1

This has been driving me crazy and I've been looking through similar posts all day but can't seem to solve my problem. I have a naive bayes model trained and stored as model. I'm attempting to predict with a newdata data frame but I keep getting the error Error: $ operator is invalid for atomic vectors. Here is what I am running: stats::predict(model, newdata = newdata) where newdata is the first row of another data frame: new data <- pbp[1, c("balls", "strikes", "outs_when_up", "stand", "pitcher", "p_throws", "inning")]

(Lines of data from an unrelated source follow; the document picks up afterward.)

ML estimates for known or invented materials (not simulated directly):

[ML-DFT-r2SCAN] cubic Pt (platinum) (Fm-3m), single antimony impurity atom: heat of solution from its element = -0.57 eV
[ML-r2SCAN with HSE06 band edges] triclinic Mg4HfN4 (P-1), lithium at the magnesium position (Li_Mg), under the most favorable growth conditions for the defect (remark: further charges may be stable): formation energy with Fermi level in mid gap = 1.27 eV
[ML-r2SCAN+rVV10] non-crystalline Nb2O5-B2O3-MgO-TiO2 (molar ratio 53.7:11.6:19.8:14.9) (remark: a learned potential made the glass): formation energy = -2.85 eV/atom
[ML-DFT-r2SCAN] trigonal Ba2MgAsN(10-10) slab (P31m): ionization energy = 2.41 eV
[ML-DFT-r2SCAN] orthorhombic YRh3Ni2 (Imma): phonon-limited resistivity at 300 K = 25.8 μΩ cm
[ML-DFT-r2SCAN] a-ZrO2 with a Fe3Al metal gate (remark: a learned potential made the glass): unrelaxed work of separation = 2.31 J/m²
[ML-r2SCAN+U+rVV10] orthorhombic Li2CuVO4 (Pmn21): energy of formation = -2.08 eV/atom
[ML-DFT-r2SCAN] DyNi4P2 (P42/mnm): plasma frequency = 2.90 eV
[ML-DFT-HSE06] trigonal Mg2CaI6 (P-31m): predicted band gap = 4.46 eV
[ML-DFT-HSE06] monoclinic HoTaO4 (holmium tantalate) (C2/c), zirconium at the holmium position (Zr_Ho) (remark: further charges may be stable; 4f levels left out): transition level above valence band (0/-1) = 5.44 eV
[ML-RPBE] SrCdZn3Se5 (P213), (100) surface: adsorption energy of OH by RPBE = 0.82 eV
[ML-r2SCAN+rVV10] monoclinic ScIn5S4 (P2/m): plasma frequency = 2.41 eV
[ML-r2SCAN+rVV10] HfC(100) [Fm-3m] covered by W5Si3(110) [I4/mcm], coincidence cell 2 (remark: this method failed a lab check): work of separation = 3.31 J/m²
[ML-r2SCAN+U] triclinic Ca16V15MoO48(011) slab (P-1), from the bulk band edges: ionization energy = 4.28 eV
[ML-r2SCAN+rVV10] C18H20N2O6S2 (C2): hole mass = 9.0 m_e
[ML-r2SCAN+rVV10] GeF4 in bilayer form (remark: this method failed a lab check): work of separation = 0.318 J/m²
[ML-DFT-r2SCAN] Ca2Sn3O8 (P63mc): shear modulus = 37.6 GPa
[ML-DFT-r2SCAN] RuSb/3C-SiC(110) Schottky junction: interface energy = 1.79 J/m²
[ML-DFT-r2SCAN] trigonal Cs3GdV2O8(10-11) slab (P-3m1): surface energy = 0.42 J/m2
[ML-DFT-r2SCAN] cubic ordered K0.5Na0.5TaO3 (Fm-3m): shear modulus = 131 GPa
[ML-DFT-r2SCAN] tetragonal CaLa3Pd12 (P4/mmm): shear modulus = 43.5 GPa
[ML-DFT-r2SCAN] tetragonal ordered BaAu2Ge1.5Sn0.5 (P-4m2): plasma frequency = 4.56 eV
[ML-RPBE] orthorhombic Ba2Pd4Sb3(021) slab (Cmce): adsorption energy of CO by RPBE = -0.99 eV
[ML-r2SCAN+rVV10] orthorhombic Ag3InBi2 (Cmcm): bulk modulus = 69 GPa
compound; symmetry; system; functional; ionization energy [eV]
LiCr7Te3S8; P21, #4; (100) surface plane, from the bulk band edges; ML-HSE; 5.6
Properties predicted by machine learning for possibly hypothetical materials (not calculations):

1. Ta(110)/Si-terminated La2SiO5(010) interface: ML-r2SCAN+rVV10 with HSE06 band edges n-type SBH 1.7 eV
2. indium(III) phosphide (space group F-43m), Zn incorporated on the In sublattice: ML-r2SCAN+rVV10 with HSE06 band edges (remark: further charges may be stable) ε(0/−) − Ev 0.0 eV
3. crystalline YVN2/HfO2 interface: ML-r2SCAN meta-GGA (remark: a learned potential made the glass; this method failed a lab check) effective work function (EWF) 3.6 eV
4. barium indium oxide (space group P2_1/c), O self-interstitial: ML-r2SCAN with HSE06 band edges (remark: further charges may be stable) ε(0/−) − Ev 1.4 eV
5. Nb10BeO15 (space group Cmce): ML-HSE06 hybrid DFT optical permittivity ε_opt 8
6. AgBa8 (100) (space group I4/mmm): an ML model of the study of adsorption in HSE06 (starting from r2SCAN's structures) HSE06 adsorption energy of O -2.6 eV
7. La13AgGe6Pd3 (space group I4/mmm): ML-r2SCAN meta-GGA ωp 1.6 eV
8. Cd2TeGeP4 (space group I-4), P vacancy: ML-HSE06 hybrid DFT (remark: further charges may be stable) ε(0/−) − Ev 0.7 eV
9. fcc Al(111) contact on cubic GaP(110): ML-r2SCAN+rVV10 with HSE06 band edges (remark: this method failed a lab check) n-type SBH 1.2 eV
10. In2AgCsBr8 (space group P-3): ML-r2SCAN+rVV10 estimated band gap 2.3 eV
11. InAl2Mg2Sr4H21 (100) (space group P2_1/m): ML-r2SCAN meta-GGA valence band maximum below the vacuum level 5.6 eV
12. Ag8Rh2Ni3 (space group Cmmm): ML-r2SCAN meta-GGA ωp 4.2 eV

Estimates, from a fitted model

# ML-estimated C11 [GPa]; ML-estimated formation enthalpy [eV/atom]; ML-estimated bulk modulus [GPa]; ML-estimated Debye temperature [K]; ML-estimated thermal conductivity [W/(m K)]
TlNiI₃ (P6₃/mmc, no. 194): 31.1, -0.46, 17.9, 113, 0.62
WF₂₂: 11.2, -0.75, 7.3, 162, 1.76
CaFe₃Ge₅: 181, -0.25, 106, 366, 3.82
Pd₂Cu: 211, -0.08, 173, 293, 88
Ta₀.₉₅₅₅V₀.₀₂₉₅S₂: 187, -1.17, 55, 249, 9.9
PrTl₃Nd: 85, -0.56, 55, 155, 13.2
CrMnMg: 138, 0.01, 78, 419, 7.0
Cd₅Ge₂SO₁₂: 132, -1.63, 95, 325, 1.97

Learned estimates of DFT results for known or invented materials:

ML-DFT-r2SCAN run on a-HfSiO4 with a Mg3Sn overlayer, with 2 O/nm² at the interface (remark: a learned potential made the glass) finished: rigid work of separation = 1.85 J/m^2
ML-r2SCAN with HSE06 band edges run on FeSbTe (space group No. 14), Sb vacancy, at the defect's most favorable μ limit (remark: further charges may be stable) finished: formation energy (E_F = E_g/2) = 1.83 eV
ML-r2SCAN+rVV10 run on trigonal GeO2 (10-11)/4H SiC (11-20) stack (remark: this method failed a lab check) finished: ideal work of separation = 2.60 J/m^2
ML-r2SCAN+rVV10 run on PtCuCl6 (space group No. 12) finished: electron effective mass = 10.0 mₑ
ML-r2SCAN+U run on MgAl2TiO6 (space group Pmm2) finished: predicted bandgap = 3.55 eV
ML-r2SCAN with HSE06 band edges run on MnLiP (space group No. 55), Zn-for-Li substitution, at the defect's most favorable μ limit (remark: further charges may be stable) finished: formation energy (E_F = E_g/2) = 0.60 eV
ML-DFT-r2SCAN run on SrMgZnSn2 (space group I-4m2) finished: free-carrier plasma frequency = 2.94 eV
ML-DFT-r2SCAN run on Cu(S) alloy at 400 K finished: GB segregation free energy = -1.04 eV
ML-r2SCAN+rVV10 with HSE06 band edges run on ZrAl3 (001) on an InSe (0001) (P63/mmc) substrate (remark: this method failed a lab check) finished: Schottky barrier height for electrons = 0.30 eV
ML-DFT-r2SCAN run on amorphous Te41Ge30Sb16Se13 (remark: a learned potential made the glass) finished: total dielectric constant (electronic + ionic) = 33.8
ML-r2SCAN+rVV10 with HSE06 band edges run on cubic TaN (100) on a TlCl (100) substrate (remark: this method failed a lab check) finished: Schottky barrier height for electrons = -0.16 eV
ML-TASK run on LiGaC (space group F-43m) finished: predicted bandgap = 1.57 eV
Compound  Symmetry  Functional  Bare intraband plasma frequency ħω_p [eV]
La3Si5  No. 63  ML-r2SCAN  2.75
CeMg2Cu9  No. 194  ML-r2SCAN  3.46
Ba5Zn4Ag  No. 123  ML-r2SCAN  4.21
VMoGaC  No. 164  ML-r2SCAN  4.09
Pd2In6Ga  No. 12  ML-r2SCAN  5.70
Mg2Au2Ga  Cmm2  ML-r2SCAN  6.23
La2Au2NbSi  No. 156  ML-r2SCAN  2.43
Ca3Zr2TaN6  No. 12  ML-r2SCAN  3.81
La15Ti5Al8Fe6B44  No. 166  ML-r2SCAN  1.55
Sc4Ge6Ir17Pd2Se2  No. 166  ML-r2SCAN  2.69
Au3RuSn2  No. 6  ML-r2SCAN  4.14
Nb5NiIn4  No. 123  ML-r2SCAN  4.21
Values estimated by a neural network for materials that may not exist.

Formula, Symmetry, Case, Functional, Remark, Result
tetragonal BiCa2In5, P4/mmm, -, ML-r²SCAN, -, formation energy -0.40 eV/atom
rhombohedral Mg3Ni3O8Pt, R-3m, -, ML-HSE06, -, electronic dielectric constant 4.03
hexagonal CSi9Ti15, P6_3mc, -, ML-GGA-PBEsol, -, bulk modulus 157 GPa
amorphous S79La21 oxynitride with 39% N, -, -, ML-r²SCAN, a learned potential made the glass, formation energy per atom -1.79 eV/atom
tetragonal Ga2MgO4, I-4, "O vacancy (Va_{O}) diffusion, ion charge: -2, path: the easiest", ML-r²SCAN+U on a learned potential's paths, -, migration energy 1.16 eV
rhombohedral CdCl6K4, R-3c, -, ML-r²SCAN+rVV10, -, formation energy -2.06 eV/atom
triclinic Ba2ClCo4O7, P-1, 300 K, ML-r²SCAN+U, -, lattice thermal conductivity κl in the absence of isotopic disorder 2.53 W/m·K
monoclinic BaBiSe7Sn2Sr2, C2/c, -, ML-r²SCAN, without LO-TO splitting, highest phonon wavenumber at q = 0 (without LO–TO splitting) 195 cm-1
Al0.875Ga0.125As0.25Sb0.75/InAlAs (43.75% In) heterojunction on GaSb(001), -, -, ML-HSE06 with spin–orbit coupling, this method failed a lab check, valence band offset of Al0.875Ga0.125As0.25Sb0.75 with respect to In0.4375Al0.5625As 0.28 eV
amorphous Sb63Se18Te19, -, -, ML-r²SCAN+rVV10, a learned potential made the glass, dens. 5.89 g cm⁻³
Ag, -, single gold impurity atom, ML-r²SCAN, -, E_sol relative to the pure solute element -0.10 eV
C12H14N6O, Cc, interstitial N, ML-HSE06, further charges may be stable, acceptor ionization energy (0/1-) 2.56 eV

{"formula": "Co3SiW2", "sg": "P6_3/mmc, #194", "xc": "ML-r2SCAN", "enthalpy of formation [eV/atom]": -0.20}
{"formula": "AlFe2MnO12Y4", "sg": "P2_1/c, #14", "xc": "ML-r2SCAN", "enthalpy of formation [eV/atom]": -3.07}
{"formula": "Gd3Zr6Zn10Ni5", "sg": "R3m", "xc": "ML-r2SCAN", "enthalpy of formation [eV/atom]": -0.37}
{"formula": "CuSb2Sn2", "sg": "I4_1/amd, #141", "xc": "ML-HSE06+D3", "enthalpy of formation [eV/atom]": 0.07}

class(newdata) gives [1] "tbl_df" "tbl" "data.frame".

StupidWolf
  • 45,075
  • 17
  • 40
  • 72
Kyle Dixon
  • 285
  • 4
  • 13
  • It's easier to help you if you include a simple [reproducible example](https://stackoverflow.com/questions/5963269/how-to-make-a-great-r-reproducible-example) with sample input and desired output that can be used to test and verify possible solutions. – MrFlick Apr 16 '21 at 19:40
  • I know sorry, I was trying to think how I could give you the model but I'm not sure how. I could give you the training code but it takes like 6 hours to train. Would giving you an actual row of values for `newdata` help? – Kyle Dixon Apr 16 '21 at 19:46
  • Maybe I can try giving you a link to the .Rdata files? Try this Google link, the model is too big for Github. https://drive.google.com/drive/folders/1HppF0msWias4sqxYmlTXO6EAz1bJKCZy?usp=sharing – Kyle Dixon Apr 16 '21 at 19:49
  • That's not really that helpful. Maybe create a simple example using a build in data set that shows the code you used to fit the model and make the prediction. See if you can get the same error message. It's not even clear what type of object `model` is at the moment. – MrFlick Apr 16 '21 at 19:50
  • This is essentially how I fit the data but I'm struggling to reproduce the same error. `model <- caret::train(iris[, 1:4], iris$Species, method = "nb", preProc = c("center", "scale"))` `newdata <- as_tibble(newdata)` `stats::predict(model, newdata = newdata[1, c("Sepal.Width", "Sepal.Length", "Petal.Length", "Petal.Width")])` I added the line to force the tibble because when I query the newdata that I use, it comes back as a tibble already. – Kyle Dixon Apr 16 '21 at 20:13

1 Answers1

1

The issue is with the data used. it should match the levels used in the training. E.g. if we use one of the rows from trainingData to predict, it does work

predict(model, head(model$trainingData, 1))
#[1] Curveball
#Levels: Changeup Curveball Fastball Sinker Slider

By checking the str of both datasets, some of the factor columns in the training is character class

str(model$trainingData)
'data.frame':   1277525 obs. of  7 variables:
 $ pitcher     : Factor w/ 1390 levels "112526","115629",..: 277 277 277 277 277 277 277 277 277 277 ...
 $ stand       : Factor w/ 2 levels "L","R": 1 1 2 2 2 2 2 1 1 1 ...
 $ p_throws    : Factor w/ 2 levels "L","R": 2 2 2 2 2 2 2 2 2 2 ...
 $ balls       : num  0 1 0 1 2 2 2 0 0 0 ...
 $ strikes     : num  0 0 0 0 0 1 2 0 1 2 ...
 $ outs_when_up: num  1 1 1 1 1 1 1 2 2 2 ...
 $ .outcome    : Factor w/ 5 levels "Changeup","Curveball",..: 3 4 1 4 1 5 5 1 1 5 ...

str(newdata)
tibble [1 × 6] (S3: tbl_df/tbl/data.frame)
 $ balls       : int 3
 $ strikes     : int 2
 $ outs_when_up: int 1
 $ stand       : chr "R"
 $ pitcher     : int 605200
 $ p_throws    : chr "R"

An option is to make levels same for factor class

nm1 <- intersect(names(model$trainingData), names(newdata))
nm2 <- names(which(sapply(model$trainingData[nm1], is.factor)))
newdata[nm2] <- Map(function(x, y) factor(x, levels = levels(y)), newdata[nm2], model$trainingData[nm2])

Now do the prediction

predict(model, newdata)
#[1] Sinker
#Levels: Changeup Curveball Fastball Sinker Slider
akrun
  • 874,273
  • 37
  • 540
  • 662